• _Given text_

#####

HIST 227: Europe: 1850-1917

This course examines the operation of the European state system, the impact of the Industrial Revolution, nationalism, and imperialism on European politics and culture, and the tensions and crises that culminated in the breakdown of the European state system during World War I. [W] Prof. Weiner

HIST 228: Europe: World War I to the Present

This course examines the development of European politics and culture since World War I, with particular emphasis on the impact of the Great War and the Russian Revolution, the age of dictators, the origins and impact of World War II, and the rebuilding of European society since 1945 under the shadow of Soviet-American hegemony. [W] Prof. Weiner

HIST 230: Early American History, 1600-1840

This course is an introduction to American political, economic, and social history in the colonial, revolutionary, and early national periods. The course examines the place of the American colonies in the Atlantic World; European-Indian relations; slavery and the origins of racism; the causes and impact of the American Revolution; the rise of political parties; industrialization and commercial development; reform movements; and changes in social structure, religion, ethnicity, and gender roles. Prof. Rosen

HIST 231: Capitalism Takes Command:  U.S. History, 1840-1940

This course explores how, from 1840-1940, struggles among North Americans over questions of land, race, gender, labor, and idealogy shaped the rise of modern capitalism and democracy in the United States.  Topics include:  Indian wars and western expansion, slavery and the Civil War, white supremacy and patriarchy, immigration and industrialization, the Progressive Movement, World War I, civil rights and the Ku Klux Klan; the Great Depression; and the New Deal.  Prof. Zallen.

#####

• _Aim of the exercise_
According to the history course descriptions, who teaches the course on early American history from 1600 to 1840? Please give only the name as it is listed.

• _Excerpted records_
#####

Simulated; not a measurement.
{"formula": "FeCu2Al3", "space_group": "Cmmm", "property": "relaxed structure and formation energy", "method": {"name": "r²SCAN", "program": "dft", "known_error": "On magnetic metals in our tests, it missed measured formation enthalpies by 0.08 eV per atom and volumes by 2% on average. Its competing phases and elements may have used any of our builds. Put on one zero, their energies agreed within 0.13 meV per atom in nine of ten, but about one magnetic run in fifty ended in another state."}, "notes": ["A learned potential took the relaxation's first steps, and DFT finished it. No distortion of lower symmetry was looked for, except any that an order of spins or orbitals brings, so the crystal may be unstable against one.", "The hull is built from a list of measured and predicted phases of these elements, in the same method. Most of those were relaxed by a learned potential and then loosely by DFT, which in a few left the potential's cell as it was.", "In our tests the cohesive energies of 22 transition metals missed by 0.4 eV per atom on average, and a compound carries its elements' errors in proportion.", "The states at the Fermi level are averaged over about 0.1 eV.", "A label such as Cu1 counts that element's sites, in the structure's order.", "The formation energy is relative to ferromagnetic bcc Fe, fcc Cu and fcc Al.", "r²SCAN puts the magnetic metals Cr, Fe and Co too low in energy beside many of their compounds, so one that has been made can seem unstable, most of all where that element is among its competing phases. In our tests, the formation energies of CoSb, Co₂P, Zr₂Co, HfCo₂, FeGe, FeSi and Cr₃Si lay about 0.1 to 0.2 eV per atom above measured ones, but those of Pt's alloys with Cr or Fe (CrPt₃, FePt, FePt₃ and Fe₃Pt) lay about as far below.", "r²SCAN can give a metal moments that are too large, or that the real one lacks, and can choose the wrong order."], "structure": {"cell": {"a": 4.149, "b": 12.493, "c": 5.834}, "sites": [["Fe", "4i", 0, 0.336, 0], ["Cu", "2a", 0, 0, 0], ["Cu", "2d", 0, 0, 0.5], ["Cu", "4j", 0, 0.3373, 0.5], ["Al", "4l", 0, 0.5, 0.2433], ["Al", "8n", 0, 0.1706, 0.2397]], "relaxed_in": "r²SCAN", "before_relaxation": {"source": "a calculated one from the Alexandria database", "space_group": "Cmmm", "cell": {"a": 4.175, "b": 12.572, "c": 5.849}, "sites": [["Fe", "4i", 0, 0.3371, 0], ["Cu", "2a", 0, 0, 0], ["Cu", "2d", 0, 0, 0.5], ["Cu", "4j", 0, 0.338, 0.5], ["Al", "4l", 0, 0.5, 0.2419], ["Al", "8n", 0, 0.1723, 0.2371]]}}, "values": {"formation_energy_eV_per_atom": -0.244, "energy_above_hull_meV_per_atom": 9, "cohesive_energy_eV_per_atom": 4.12, "band_gap_eV": 0.0, "states_at_fermi_level_per_eV_per_atom": 0.25, "unenhanced_sommerfeld_coefficient_mJ_per_K2_per_mol_of_atoms": 0.59, "density_g_per_cm3": 5.8, "volume_Å3_per_atom": 12.6, "magnetic_order": "antiferromagnetic", "kind_of_order_is_decided_in_this_method": true, "net_moment_μB_per_formula_unit": 0.0, "dimensions_of_bonding": 3, "is_polar": false, "nearest_neighbours_Å": {"Fe–Al": 2.49, "Cu–Al": 2.51}, "neighbours": {"Fe": "8 Al (2 at 2.49 and 6 at 2.50 Å) and 4 Cu at 2.92 Å", "Cu1": "8 Al (4 at 2.51 and 4 at 2.55 Å), 4 Fe at 2.92 Å and 2 Cu at 2.92 Å", "Cu2": "8 Al (4 at 2.56 and 4 at 2.62 Å) and 6 Cu (4 at 2.90 and 2 at 2.92 Å)", "Cu3": "8 Al (2 at 2.52, 4 at 2.57 and 2 at 2.58 Å), 4 Cu (2 at 2.90 and 2 at 3.01 Å) and 2 Fe at 2.92 Å", "Al1": "2 Fe at 2.49 Å, 6 Cu (2 at 2.51, 2 at 2.52 and 2 at 2.56 Å) and 6 Al (1 at 2.84, 4 at 2.97 and 1 at 2.99 Å)", "Al2": "3 Fe at 2.50 Å, 5 Cu at 2.55 to 2.62 Å and 6 Al at 2.80 to 3.04 Å"}, "shortest_distances_of_other_pairs_Å": {"Fe–Fe": 2.99}, "lowest_mixture_of_other_formulas": [{"formula": "FeCuAl2", "space_group": "P4/mmm", "share_of_atoms": 0.429, "formation_energy_eV_per_atom": -0.254, "structure_is_from": "Alexandria"}, {"formula": "FeCu2Al4", "space_group": "R-3m", "share_of_atoms": 0.417, "formation_energy_eV_per_atom": -0.259, "structure_is_by_analogy": true}, {"formula": "Cu9Al4", "space_group": "P-43m", "share_of_atoms": 0.155, "formation_energy_eV_per_atom": -0.23, "structure_is_from": "the Materials Project"}], "energy_above_that_mixture_meV_per_atom": 9}, "notes_on_the_results": {"notes": ["Another structure of this formula, one built by analogy with a form of FeCo₂Al₃, in space group P4/mmm, lies 4 meV per atom below the crystal, which counts as a tie, and its volume is about 2% smaller.", "The relaxed crystal is itself among the listed phases, one from Alexandria.", "Its electrons could fill whole bands, but these overlap the next by at least 1.78 eV."]}, "run_times": {"relaxation_and_ground_state": ["The learned potential PET-OMat, first guess at the structure, which DFT may not use (12 atoms): 8 s on 4 vCPUs (Intel Xeon).", "r²SCAN single point, 2 runs (12 atoms): 11 s (320 k-points, light settings) and 13 s (72 k-points, spin-polarised) on 4 vCPUs (AMD EPYC).", "r²SCAN single point, 22 runs (spin-polarised): from 5 s (12 atoms, 420 k-points, light settings) to 32 s (24 atoms, 210 k-points, light settings) on 16 vCPUs, summing to 5.5 min.", "r²SCAN relaxation, 3 runs (spin-polarised): from 15 s (12 atoms, 270 k-points, 5 steps) to 20 s (24 atoms, 140 k-points, 5 steps) on 16 vCPUs (AMD EPYC), summing to 54 s.", "r²SCAN single point with band energies (24 atoms, 288 k-points, bands at 150 k-points, spin-polarised): 37 s on 16 vCPUs (AMD EPYC).", "Together these used 1.9 vCPU-hours."]}}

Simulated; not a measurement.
{"formula": "Hg3BeS4", "space_group": "I-42m", "property": "Seebeck coefficient against doping and temperature", "of": {"carriers": "holes"}, "method": {"name": "Boltzmann equation at a constant relaxation time, on HSE06's bands with spin–orbit coupling, as our own script fitted them to its levels and r²SCAN's", "program": "The DFT code and BoltzTraP2 26.3.1", "known_error": "In our tests on 16 doped crystals with gaps under 1 eV in r²SCAN, it missed 66 measured coefficients by 20 μV/K in the median, and nine in ten by under 70."}, "notes": ["BoltzTraP2 interpolated the bands from 175 k-points that symmetry leaves distinct, and misses further points near the edges by about 1 meV.", "Each mass is that of one parabolic band with as many holes and the same conductivity or Seebeck coefficient.", "The values without an axis are for grains of all orientations side by side.", "While one sign of carrier conducts, the coefficient depends on how the relaxation time changes with energy, and not on its length. The second set of values has scattering in proportion to the density of states, which in doped crystals missed measurements by more, nearly always falling short, and sometimes had the wrong sign.", "Doping only moves the Fermi level in the static crystal's bands, which is crude at 10²¹ per cm³. Phonon drag and polarons are left out, and whether the crystal can be so doped or so heated isn't calculated."], "caution": "Some of these results are doubtful; see the notes after them.", "values": {"net_doping_per_cm3": [1e+18, 1e+19, 1e+20, 1e+21], "seebeck_coefficient_microvolt_per_K": {"300 K": [544, 348, 175, 77], "600 K": [676, 479, 289, 135], "900 K": [745, 548, 352, 174]}, "seebeck_coefficient_with_scattering_by_density_of_states_microvolt_per_K": {"300 K": [465, 269, 94, 33], "600 K": [574, 376, 189, 65], "900 K": [619, 449, 257, 101]}, "seebeck_coefficient_by_axis_microvolt_per_K": {"a": {"300 K": [540, 344, 169, 80], "600 K": [673, 476, 287, 139], "900 K": [746, 548, 354, 177]}, "c": {"300 K": [550, 355, 186, 73], "600 K": [681, 484, 293, 129], "900 K": [744, 546, 350, 169]}}, "conductivity_over_relaxation_time_1e18_per_ohm_m_s": {"300 K": [0.036, 0.36, 3.4, 29], "600 K": [0.031, 0.31, 3.0, 27], "900 K": [0.028, 0.28, 2.7, 25]}, "conductivity_over_relaxation_time_by_axis_1e18_per_ohm_m_s": {"a": {"300 K": [0.035, 0.35, 3.3, 26], "600 K": [0.029, 0.29, 2.8, 25], "900 K": [0.026, 0.26, 2.5, 23]}, "c": {"300 K": [0.038, 0.38, 3.7, 35], "600 K": [0.035, 0.35, 3.5, 32], "900 K": [0.031, 0.31, 3.1, 28]}}, "undoped_seebeck_coefficient_microvolt_per_K": {"900 K": -520}, "undoped_seebeck_coefficient_with_scattering_by_density_of_states_microvolt_per_K": {"900 K": -745}, "undoped_seebeck_coefficient_by_axis_microvolt_per_K": {"a": {"900 K": -545}, "c": {"900 K": -464}}, "undoped_conductivity_over_relaxation_time_1e18_per_ohm_m_s": {"900 K": 0.0014}, "undoped_conductivity_over_relaxation_time_by_axis_1e18_per_ohm_m_s": {"a": {"900 K": 0.0014}, "c": {"900 K": 0.0013}}, "undoped_carriers_of_each_sign_per_cm3": {"900 K": 7500000000000000.0}, "fermi_level_below_the_valence_band_top_eV": {"300 K": [-0.09, -0.03, 0.04, 0.18], "600 K": [-0.26, -0.14, -0.01, 0.16], "900 K": [-0.46, -0.28, -0.09, 0.12]}, "conductivity_mass_in_electron_masses": {"300 K": [0.79, 0.79, 0.83, 0.98], "600 K": [0.9, 0.91, 0.92, 1.0], "900 K": [1.0, 1.0, 1.0, 1.1]}, "seebeck_mass_in_electron_masses": {"300 K": [1.5, 1.5, 1.7, 2.7], "600 K": [2.1, 2.1, 2.2, 2.6], "900 K": [2.4, 2.4, 2.4, 2.5]}, "highest_power_factor_over_relaxation_time_1e10_W_per_m_K2_s": {"300 K": 17, "600 K": 50, "900 K": 76}, "doping_at_that_power_factor_per_cm3": {"300 K": 1e+21, "600 K": 1e+21, "900 K": 1e+21}, "seebeck_coefficient_at_that_power_factor_microvolt_per_K": {"300 K": 77, "600 K": 135, "900 K": 174}, "with_a_coefficient_of_at_least_100_microvolt_per_K": {"highest_power_factor_over_relaxation_time_1e10_W_per_m_K2_s": {"300 K": 16}, "doping_at_that_power_factor_per_cm3": {"300 K": 5e+20}, "seebeck_coefficient_at_that_power_factor_microvolt_per_K": {"300 K": 100}}, "gap_of_these_bands_eV": 1.38}, "structure": {"cell": {"a": 5.661, "c": 11.19}, "sites": [["Hg", "2a", 0, 0, 0], ["Hg", "4d", 0, 0.5, 0.25], ["Be", "2b", 0, 0, 0.5], ["S", "8i", 0.2164, 0.2164, 0.39]], "relaxed_in": "r²SCAN", "starting_structure": "a calculated one from the Open Quantum Materials Database"}, "ground_state": {"method": "r²SCAN", "program": "dft", "energy_above_hull_meV_per_atom": 50, "magnetic_order": "none"}, "notes_on_the_results": {"notes": ["The bands are r²SCAN's, corrected by a fit to HSE06's own levels at 44 k-points. Near the edges the fit misses a point that is left out of it by about 5 meV, on average.", "The bands have a gap of 1.38 eV, against a gap of 0.78 eV in r²SCAN with spin–orbit coupling.", "Within 0.3 eV of their top, the valence bands have maxima at Γ (one valley, shared by 2 bands), at Γ (one valley, 0.15 eV lower) and at a point near k = (0.58, 0, 0) (4 valleys, in one spin–orbit branch, 0.22 eV lower). Here k is in the reciprocal axes of the conventional cell. Valleys with a barrier of under 15 meV between them count as one. Where the coupling parts the spins, a valley that is named for a point may lie beside it.", "At 900 K and light doping, the undoped crystal's own electrons and holes shrink the second set's values, which then hang on the gap.", "The undoped values hang on the gap, and the coefficient above all on the assumption that electrons and holes have the same relaxation time. At 900 K they hold only for a perfect crystal, since a real one's defects can outnumber so few carriers. At 900 K the coefficient can be tens of μV/K off, since the sums count no state over 18 kT from the Fermi level. At 300 and 600 K the gap is too wide for the sums to give them.", "The highest power factor is sought among the dopings of 10¹⁷ to 10²¹ per cm³ that give the coefficient the carriers' own sign, and leave the Fermi level within 0.5 eV of the gap. At 300, 600 and 900 K it is still rising at one of those limits. At 300 K its coefficient is under 100 μV/K in size, so the carriers' own conduction of heat would leave a poor thermoelectric.", "The remaining notes are on the crystal's structure and ground state.", "Without spin–orbit coupling, a narrow gap in r²SCAN of a compound of Sb, Te, Hg or Tl can be too wide as well as too narrow."]}, "run_times": {"this_property": ["r²SCAN+SOC single point with band energies, 4 runs (8 atoms, 5×5×5 k-mesh): from 12 s (bands at 20 k-points) to 29 s (bands at 97 k-points) on 16 vCPUs (AMD EPYC), summing to 76 s.", "r²SCAN+SOC single point with band energies (8 atoms, 5×5×5 k-mesh, bands at 6 k-points): 22 s on 4 vCPUs (AMD EPYC).", "Gaussian-process model of a hybrid's correction to the bands, 3 runs: 1 to 2 s each on 4 vCPUs (Intel Xeon), summing to 5 s.", "HSE06+SOC single point with band energies, 2 runs (8 atoms, 3×3×3 k-mesh, light settings): 2.1 min (bands at 17 k-points) and 3.3 min (bands at 21 k-points) on 16 vCPUs (AMD EPYC).", "BoltzTraP2, band interpolation and Boltzmann transport (8 atoms, 10 bands, 175 irreducible k-points): 8 s on 4 vCPUs (Intel Xeon).", "BoltzTraP2, band interpolation and search for valleys (8 atoms, 10 bands, 175 irreducible k-points): 11 s on 4 vCPUs (Intel Xeon).", "Together these used 1.8 vCPU-hours."]}}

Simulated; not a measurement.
{"formula": "Dy5Ir4Si10", "space_group": "P4/mbm", "property": "relaxed structure and formation energy", "method": {"name": "r²SCAN", "program": "our DFT code", "known_error": "On compounds of trivalent lanthanides with 4f in the core in our tests, it missed measured volumes by 1.5% and five formation enthalpies by 0.1 eV per atom on average. Its competing phases and elements may have used any of our builds. Put on one zero, their energies agreed within 0.13 meV per atom in nine of ten, but about one magnetic run in fifty ended in another state."}, "notes": ["A learned potential took the relaxation's first steps, and DFT finished it. No distortion of lower symmetry was looked for, except any that an order of spins or orbitals brings, so the crystal may be unstable against one.", "The values with spin–orbit coupling rest on a further run, with no atom moved. All the others leave it out. The coupling's change in the states at the Fermi level is from a coarse mesh of k-points, which in our tests left it up to 0.06 per eV per atom off.", "The hull is built from a list of measured and predicted phases of these elements, in the same method. Most of those were relaxed by a learned potential and then loosely by DFT, which in a few left the potential's cell as it was.", "The states at the Fermi level are averaged over about 0.1 eV.", "A label such as Dy1 counts that element's sites, in the structure's order.", "The formation energy is relative to hcp Dy (taken without spin, though weak 5d moments would lower that metal by about 20 meV per atom in r²SCAN with 4f frozen), fcc Ir and diamond Si.", "Our list of phases has no other structure of this formula, so none was compared.", "Dy is calculated as trivalent, with its 4f electrons held in the core, so their moment and levels are left out. Its PAW file is pslibrary's, regenerated with an added f projector that was set by agreement with VASP.", "Holding 4f in the core leaves false steps in formation energy from one lanthanide to the next. The energy above the hull mostly cancels these steps. A frozen 4f shell overstates the lanthanides' contraction.", "Its values with spin–orbit coupling are our DFT code's without it, plus the changes that VASP finds in r²SCAN, since our DFT code can't add it with our PAW files that hold 4f electrons in the core."], "values": {"formation_energy_eV_per_atom": -0.957, "energy_above_hull_meV_per_atom": 30, "band_gap_eV": 0.0, "states_at_fermi_level_per_eV_per_atom": 0.35, "unenhanced_sommerfeld_coefficient_mJ_per_K2_per_mol_of_atoms": 0.82, "density_g_per_cm3": 9.17, "volume_Å3_per_atom": 17.75, "magnetic_order_without_4f_moments": "none", "formation_energy_with_spin_orbit_eV_per_atom": -0.949, "band_gap_with_spin_orbit_eV": 0.0, "states_at_fermi_level_with_spin_orbit_per_eV_per_atom": 0.37, "dimensions_of_bonding": 3, "is_polar": false, "nearest_neighbours_Å": {"Si–Si": 2.37, "Ir–Si": 2.38, "Dy–Si": 2.88}, "neighbours": {"Dy1": "12 Si (8 at 2.91 and 4 at 3.27 Å) and 4 Ir at 3.09 Å", "Dy2": "10 Si (4 at 3.17, 4 at 3.21 and 2 at 3.22 Å), 4 Ir at 3.25 Å and 3 Dy (2 at 3.73 and 1 at 3.75 Å)", "Dy3": "8 Si (2 at 2.88, 4 at 2.96 and 2 at 3.03 Å), 4 Ir at 3.06 Å and 3 Dy (2 at 3.73 and 1 at 3.75 Å)", "Ir": "5 Si at 2.38 to 2.50 Å and 5 Dy (2 at 3.06, 1 at 3.09 and 2 at 3.25 Å)", "Si1": "1 Si at 2.37 Å, 2 Ir at 2.45 Å and 6 Dy (2 at 2.88 and 4 at 3.17 Å)", "Si2": "2 Ir at 2.38 and 2.50 Å, 1 Si at 2.40 Å and 5 Dy (2 at 2.96, 2 at 3.21 and 1 at 3.27 Å) [2 more Si at 3.03 Å]", "Si3": "2 Ir at 2.40 Å (125° apart), 4 Si (2 at 2.81 and 2 at 3.03 Å) and 4 Dy (2 at 2.91, 1 at 3.03 and 1 at 3.22 Å)"}, "lowest_mixture_of_other_formulas": [{"formula": "Dy2IrSi3", "space_group": "P6_3/mmc", "share_of_atoms": 0.474, "formation_energy_eV_per_atom": -1.019, "structure_is_by_analogy": true}, {"formula": "DyIrSi3", "space_group": "P-6m2", "share_of_atoms": 0.263, "formation_energy_eV_per_atom": -0.86, "structure_is_from": "our own calculations"}, {"formula": "Dy2Ir3Si5", "space_group": "Ibam", "share_of_atoms": 0.263, "formation_energy_eV_per_atom": -1.058, "structure_is_by_analogy": true}], "energy_above_that_mixture_meV_per_atom": 30}, "structure": {"cell": {"a": 12.591, "c": 4.254}, "sites": [["Dy", "2a", 0, 0, 0], ["Dy", "4h", 0.1144, 0.6144, 0.5], ["Dy", "4h", 0.3248, 0.8248, 0.5], ["Ir", "8i", 0.0201, 0.2445, 0], ["Si", "4g", 0.4334, 0.9334, 0], ["Si", "8i", 0.1638, 0.7985, 0], ["Si", "8j", 0.0017, 0.1576, 0.5]], "relaxed_in": "r²SCAN", "before_relaxation": {"source": "a calculated one from the Materials Project", "space_group": "P4/mbm", "cell": {"a": 12.629, "c": 4.274}, "sites": [["Dy", "2a", 0, 0, 0], ["Dy", "4h", 0.1163, 0.6163, 0.5], ["Dy", "4h", 0.3242, 0.8242, 0.5], ["Ir", "8i", 0.0204, 0.2455, 0], ["Si", "4g", 0.4344, 0.9344, 0], ["Si", "8i", 0.1635, 0.7993, 0], ["Si", "8j", 0.0033, 0.157, 0.5]]}}, "notes_on_the_results": {"notes": ["The relaxed crystal is itself among the listed phases, one from the Materials Project, and the Materials Project or the COD lists a sample in its space group.", "No lower state came from starting with parallel or opposed spins."]}, "run_times": {"relaxation_and_ground_state": ["The learned potential PET-OMat, first guess at the structure, which DFT may not use (38 atoms): 12 s on 4 vCPUs (Intel Xeon).", "Our DFT code, r²SCAN single point (38 atoms, 16 k-points, spin-polarised): 49 s on 4 vCPUs (AMD EPYC).", "Our DFT code, r²SCAN single point, 10 runs: from 9 s (38 atoms, 72 k-points, light settings) to 42 s (76 atoms, 36 k-points, spin-polarised, light settings) on 16 vCPUs (AMD EPYC), summing to 4.1 min.", "Our DFT code, r²SCAN relaxation (38 atoms, 81 k-points, 5 steps): 20 s on 16 vCPUs (AMD EPYC).", "Our DFT code, r²SCAN single point with band energies (38 atoms, 80 k-points, bands at 63 k-points): 44 s on 16 vCPUs (AMD EPYC)."]}}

#####

• _Answer to the exercise_
Prof. Rosen